A second issue is the general, logical economic-commercial approach that is the cornerstone of the Bush administration's policy in Africa. It is based on a long-term strategy that says African countries will never be able to stand on their own two feet -- free of having to ask constantly for humanitarian relief to meet disasters and financial aid for development -- until they build economies that provide for reliable export earnings.

The problem Mr. Bush's administration faces in carrying out that policy is of its own making. Africa exports agricultural products. America, the European Union and Japan have in place formidable protection for their own agricultural production that makes African countries virtually unable to compete. In the case of the United States, the Bush administration passed in 2002 a farm bill that included $100 billion in subsidies to American agriculture.

In the area of aid, quite rightly to be directed to African countries that clean up their act in terms of corruption and other barriers to efficient production, is Mr. Bush's Millennium Challenge Account. In principle, it will make $1.3 billion available next year to African and other countries that qualify. In practice, the Republican-controlled Congress is currently gnawing away at that to bring it down to $800 million. Again, Mr. Bush needs to use his own substantial political capital to crack the whip on Congress.

The fourth challenge to the Bush administration's policy in Africa, as highlighted by the trip, is how it deals with political disaster areas -- failed states, if you will -- such as Liberia and the Democratic Republic of the Congo. Many observers and many African players are currently sawing on the administration to intervene militarily in Liberia to restore order, based on a range of to some degree dubious arguments. A decision is expected from Washington in the coming days.

We continue to believe the United States should do no more than provide air and logistical support to West African regional troops put in Liberia to do the job.

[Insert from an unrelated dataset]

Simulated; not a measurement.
{"material": "NiAl(110) on SrO-ended SrTiO₃(001) (cubic perovskite structure)", "family": "metal films on oxides and halides", "design": {"metal": "NiAl(110)", "substrate": "SrTiO3(001):SrO"}, "interface": "NiAl(110) on SrO-ended SrTiO₃(001) (cubic perovskite structure)", "metal_structure": "caesium chloride", "model": "A clean film on a clean face, at 0 K. It is strained to a common cell with at least six of its atoms to a layer, and never to a smaller one or a multiple of that, even where the two lattices match, so it usually meets the face at many different sites. The work of adhesion is the work to part them, or twice the metal's surface energy if that is less. The contact angle follows from it by the Young–Dupré equation.", "method": "r²SCAN+rVV10 with PAW at 450 eV, in the DFT code. The learned potential PET-MAD searched for the face's reconstruction and the film's placing, and DFT relaxed the lowest that it found, with the ceramic's lower half held and the film's outer layers rigid. There is no dipole correction. Each material's crystal and surface energy, and an insulator's band edges, were calculated once beforehand, and aren't among this design's timed runs.", "check_against_measurements": {"summary": "The work of adhesion was compared with published wetting, mostly read at second hand (Harding 1970, Ogino 1973, Li 1992, Gladkikh 2015, and others). Nearly all is of liquid drops, whose works were divided by 0.78, the median ratio of the liquids' measured tensions to the calculated surface energies. On 46 pairs, changes were 0.73 J/m² off, against 0.84 for predicting none, but changes of substrate alone were no better than predicting none, and Fe, Co and Ni on silica came out about 1 J/m² too low. So the least change is supported only for a change of metal. A single contact angle, fitted to all pairs, does better, at 0.60. Pairs that reacted in the laboratory were left out, though some are allowed here, such as Ti on MgO. The angle was not scored, and the height and the barrier are unchecked. Three pairs that were found later, on Y₂O₃ and BaTiO₃, were missed by 0.4 to 0.6 J/m², and leave those figures nearly as they are. Only 16 of the listed crystals were compared, so the rest are unchecked, as are films of Sb, Bi and compounds.", "properties": {"work of adhesion": {"bar": "missed, with an error in a change of 0.73 J/m² where at most 0.45 was allowed, and 73% of signs right where 80% were needed", "least_change_taken_as_resolved": "0.8 J/m²"}}, "failed": {"a work of adhesion's change between two substrates": "an error in a change of 0.68 J/m², against a bar of 0.45 and 0.60 for predicting no change"}}, "warnings": ["A barrier below about 1 eV may be no barrier at all, since r²SCAN's Fermi level stops near its own conduction edge, which lies up to 0.8 eV below HSE06's.", "There is no Hubbard U, and no spin unless the metal is a magnet, so electrons that pass to the oxide's cations are poorly described.", "The film is perfectly ordered, and none of its elements is let gather at a face. Its contact angle is only formal."], "caution": "Some of these results are doubtful; see the notes after them.", "work_of_adhesion_J_per_m2": 1.0, "work_to_part_J_per_m2": 1.0, "work_to_part_before_sides_relax_J_per_m2": 1.87, "work_to_part_by_PET_MAD_J_per_m2": 0.64, "contact_angle_degrees": 120, "metal_surface_energy_J_per_m2": 2.0, "ceramic_surface_energy_mean_of_both_faces_J_per_m2": 1.43, "first_layer_above_highest_ceramic_atom_angstrom": 2.51, "first_layer_to_nearest_ceramic_atom": {"Al–Sr": {"least_angstrom": 3.17, "mean_angstrom": 3.19}, "Al–O": {"least_angstrom": 1.85, "mean_angstrom": 2.78}, "Al–Ti": {"least_angstrom": 4.03, "mean_angstrom": 4.66}, "Ni–Sr": {"least_angstrom": 3.35, "mean_angstrom": 3.52}, "Ni–O": {"least_angstrom": 3.37, "mean_angstrom": 3.43}, "Ni–Ti": {"least_angstrom": 5.04, "mean_angstrom": 5.16}}, "in_the_top_angstrom_of_a_cell_of_the_bare_face": "1 O and 1 Sr", "area_angstrom2": 45.6, "film_principal_strains": [0.023, -0.0355], "angle_as_laid_between_film_shortest_in_plane_bond_and_face_shortest_repeat_degrees": 11.3, "k_mesh": [5, 3, 1], "electron_barrier_with_HSE06_edges_eV": 0.26, "ceramic_HSE06_gap_on_its_mesh_eV": 3.36, "barrier_range_over_the_middle_atoms_eV": 0.45, "barrier_definition": "The bulk's HSE06 conduction edge, lined up on the electrostatic potential at the slab's middle atoms, less the slab's r²SCAN+rVV10 Fermi level. The range is the span of those atoms' line-ups. That span is between single sites of a thin, relaxed slab, and isn't the mean's error. In 173 test designs the innermost atoms alone moved the mean by at most about 0.25 eV.", "bulk_HSE06_and_r2SCAN_edges_seconds_on_16_CPUs": 19, "crystals": ["NiAl is indexed in Pm-3m, with a = 2.857 Å, as DFT relaxed it. It started from the Crystallography Open Database's entry 9008802, which PET-MAD relaxed first."], "structure_relaxed_by_PET_MAD": {"cell_angstrom": [[3.897, 3.897, 0.0], [-7.794, 3.897, 0.0], [0.0, 0.0, 29.768]], "elements": ["Sr", "Sr", "Sr", "O", "O", "O", "Ti", "Ti", "Ti", "O", "O", "O", "O", "O", "O", "Sr", "Sr", "Sr", "O", "O", "O", "Ti", "Ti", "Ti", "O", "O", "O", "O", "O", "O", "Sr", "Sr", "Sr", "O", "O", "O", "Ti", "Ti", "Ti", "O", "O", "O", "O", "O", "O", "Al", "Al", "Al", "Al", "Ni", "Ni", "Ni", "Ni", "Al", "Al", "Al", "Al", "Ni", "Ni", "Ni", "Ni", "Al", "Al", "Al", "Al", "Ni", "Ni", "Ni", "Ni", "Al", "Al", "Al", "Al", "Ni", "Ni", "Ni", "Ni"], "positions_angstrom": [[-3.9, 3.893, 15.042], [-3.862, 7.755, 15.145], [-0.044, 3.934, 15.145], [-2.129, 2.133, 15.487], [-1.949, 5.841, 15.135], [2.132, 1.77, 15.485], [-1.957, 1.949, 13.306], [-1.955, 5.844, 13.342], [-5.848, 5.841, 13.308], [0.026, 5.833, 13.254], [-3.922, 5.856, 13.251], [0.001, 1.951, 13.52], [-1.937, 3.872, 13.25], [-5.858, 3.922, 13.256], [1.951, 3.898, 13.519], [-3.901, 3.896, 11.295], [0.022, -0.026, 11.29], [-0.028, 3.921, 11.291], [-1.879, 1.878, 11.407], [-1.946, 5.847, 11.302], [1.879, 2.017, 11.407], [-1.949, 1.949, 9.406], [-1.949, 5.846, 9.406], [1.948, 1.949, 9.406], [-3.897, 1.949, 9.406], [-3.897, 5.846, 9.406], [0.0, 1.949, 9.406], [-1.949, 3.897, 9.406], [-5.846, 3.897, 9.406], [1.948, 3.897, 9.406], [-3.884, 3.912, 7.338], [0.014, 0.015, 7.338], [0.014, 3.912, 7.338], [-1.96, 1.939, 7.431], [-1.96, 5.836, 7.431], [1.937, 1.939, 7.431], [-1.901, 1.997, 5.595], [-1.901, 5.894, 5.595], [1.996, 1.997, 5.595], [-0.046, 5.808, 5.501], [-3.943, 5.808, 5.501], [-0.046, 1.911, 5.501], [-1.991, 3.857, 5.5], [-5.888, 3.857, 5.5], [1.906, 3.857, 5.5], [1.606, 6.19, 17.31], [-1.602, 9.4, 17.307], [3.389, 8.309, 18.252], [-3.384, 7.288, 18.253], [1.949, 3.897, 18.23], [-0.9, 6.897, 18.14], [3.898, 5.849, 18.231], [0.905, 8.7, 18.139], [2.926, 4.872, 20.201], [0.001, 7.799, 20.161], [4.87, 6.825, 20.203], [-1.947, 5.849, 20.148], [0.505, 5.38, 20.233], [-2.417, 8.3, 20.235], [2.42, 7.293, 20.233], [-0.503, 10.216, 20.235], [1.463, 6.334, 22.248], [-1.46, 9.257, 22.248], [3.412, 8.283, 22.248], [-3.408, 7.308, 22.248], [1.95, 3.898, 22.248], [-0.972, 6.821, 22.248], [3.899, 5.847, 22.248], [0.976, 8.77, 22.248], [2.925, 4.873, 24.268], [0.002, 7.796, 24.268], [4.873, 6.821, 24.268], [-1.947, 5.847, 24.268], [0.489, 5.36, 24.268], [-2.434, 8.283, 24.268], [2.438, 7.308, 24.268], [-0.485, 10.231, 24.268]]}, "structure_relaxed_by_DFT": {"cell_angstrom": [[3.897, 3.897, 0.0], [-7.794, 3.897, 0.0], [0.0, 0.0, 29.768]], "elements": ["Sr", "Sr", "Sr", "O", "O", "O", "Ti", "Ti", "Ti", "O", "O", "O", "O", "O", "O", "Sr", "Sr", "Sr", "O", "O", "O", "Ti", "Ti", "Ti", "O", "O", "O", "O", "O", "O", "Sr", "Sr", "Sr", "O", "O", "O", "Ti", "Ti", "Ti", "O", "O", "O", "O", "O", "O", "Al", "Al", "Al", "Al", "Ni", "Ni", "Ni", "Ni", "Al", "Al", "Al", "Al", "Ni", "Ni", "Ni", "Ni", "Al", "Al", "Al", "Al", "Ni", "Ni", "Ni", "Ni", "Al", "Al", "Al", "Al", "Ni", "Ni", "Ni", "Ni"], "positions_angstrom": [[-3.898, 3.897, 15.029], [-3.861, 7.757, 15.118], [-0.038, 3.934, 15.118], [-2.128, 2.127, 15.462], [-1.95, 5.845, 15.116], [2.127, 1.771, 15.461], [-1.955, 1.956, 13.302], [-1.948, 5.846, 13.325], [-5.839, 5.839, 13.302], [0.022, 5.835, 13.236], [-3.922, 5.855, 13.236], [-0.002, 1.948, 13.492], [-1.94, 3.873, 13.236], [-5.857, 3.92, 13.237], [1.947, 3.896, 13.492], [-3.897, 3.897, 11.292], [0.02, -0.02, 11.291], [-0.02, 3.917, 11.291], [-1.881, 1.879, 11.39], [-1.95, 5.845, 11.29], [1.879, 2.017, 11.39], [-1.949, 1.949, 9.406], [-1.949, 5.846, 9.406], [1.948, 1.949, 9.406], [-3.897, 1.949, 9.406], [-3.897, 5.846, 9.406], [0.0, 1.949, 9.406], [-1.949, 3.897, 9.406], [-5.846, 3.897, 9.406], [1.948, 3.897, 9.406], [-3.884, 3.912, 7.338], [0.014, 0.015, 7.338], [0.014, 3.912, 7.338], [-1.96, 1.939, 7.431], [-1.96, 5.836, 7.431], [1.937, 1.939, 7.431], [-1.901, 1.997, 5.595], [-1.901, 5.894, 5.595], [1.996, 1.997, 5.595], [-0.046, 5.808, 5.501], [-3.943, 5.808, 5.501], [-0.046, 1.911, 5.501], [-1.991, 3.857, 5.5], [-5.888, 3.857, 5.5], [1.906, 3.857, 5.5], [1.611, 6.184, 17.302], [-1.61, 9.405, 17.301], [3.384, 8.31, 18.217], [-3.383, 7.281, 18.217], [1.949, 3.898, 18.214], [-0.892, 6.904, 18.138], [3.898, 5.848, 18.214], [0.894, 8.687, 18.138], [2.932, 4.865, 20.168], [0.001, 7.796, 20.151], [4.863, 6.83, 20.169], [-1.948, 5.847, 20.106], [0.508, 5.383, 20.192], [-2.413, 8.303, 20.192], [2.414, 7.289, 20.192], [-0.506, 10.21, 20.192], [1.463, 6.334, 22.206], [-1.46, 9.257, 22.206], [3.411, 8.283, 22.206], [-3.408, 7.308, 22.206], [1.95, 3.898, 22.206], [-0.973, 6.821, 22.206], [3.898, 5.847, 22.206], [0.976, 8.77, 22.206], [2.924, 4.873, 24.227], [0.002, 7.796, 24.227], [4.873, 6.821, 24.227], [-1.947, 5.847, 24.227], [0.489, 5.36, 24.227], [-2.434, 8.283, 24.227], [2.437, 7.308, 24.227], [-0.486, 10.231, 24.227]]}, "notes_on_the_results": {"known_limit": "Some atoms of the film's first layer have been pulled away from its other layers, to over 1.3 times their distance as laid. Parting the film just behind that layer wasn't calculated.", "warnings": ["The ceramic's highest atom, from which the height is taken, is one O that stands 0.22 Å higher than the top of the bare face. It needn't have risen alone."]}, "run_times": ["search of a film's placings with PET-MAD (77 atoms): 51 s on 16 vCPUs (AMD EPYC).", "r²SCAN+rVV10 relaxation of a slab, 5 runs (32 to 77 atoms): 51 to 185 s each on 16 vCPUs (AMD EPYC).", "r²SCAN+rVV10 levels of a slab (77 atoms): 56 s on 16 vCPUs (AMD EPYC)."]}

U.N. Secretary-General Kofi Annan, a West African himself, is apparently arguing in Washington for more extensive U.S. involvement. We continue to see Liberia as an African problem, primarily for Africans to resolve.

Thus, Mr. Bush returns from his African safari with a full plate, if the trip is to become a serious step in a U.S. policy toward Africa. If he is serious, his agenda should now include full funding of the AIDS commitment, development of measures to somehow help African agricultural production in spite of U.S. protection of its own farmers, full funding of the Millennium Challenge Account and a measured, unstampeded approach to Liberia and other ongoing trouble spots in Africa.

Most of this is difficult. None of it is impossible, given will and energy.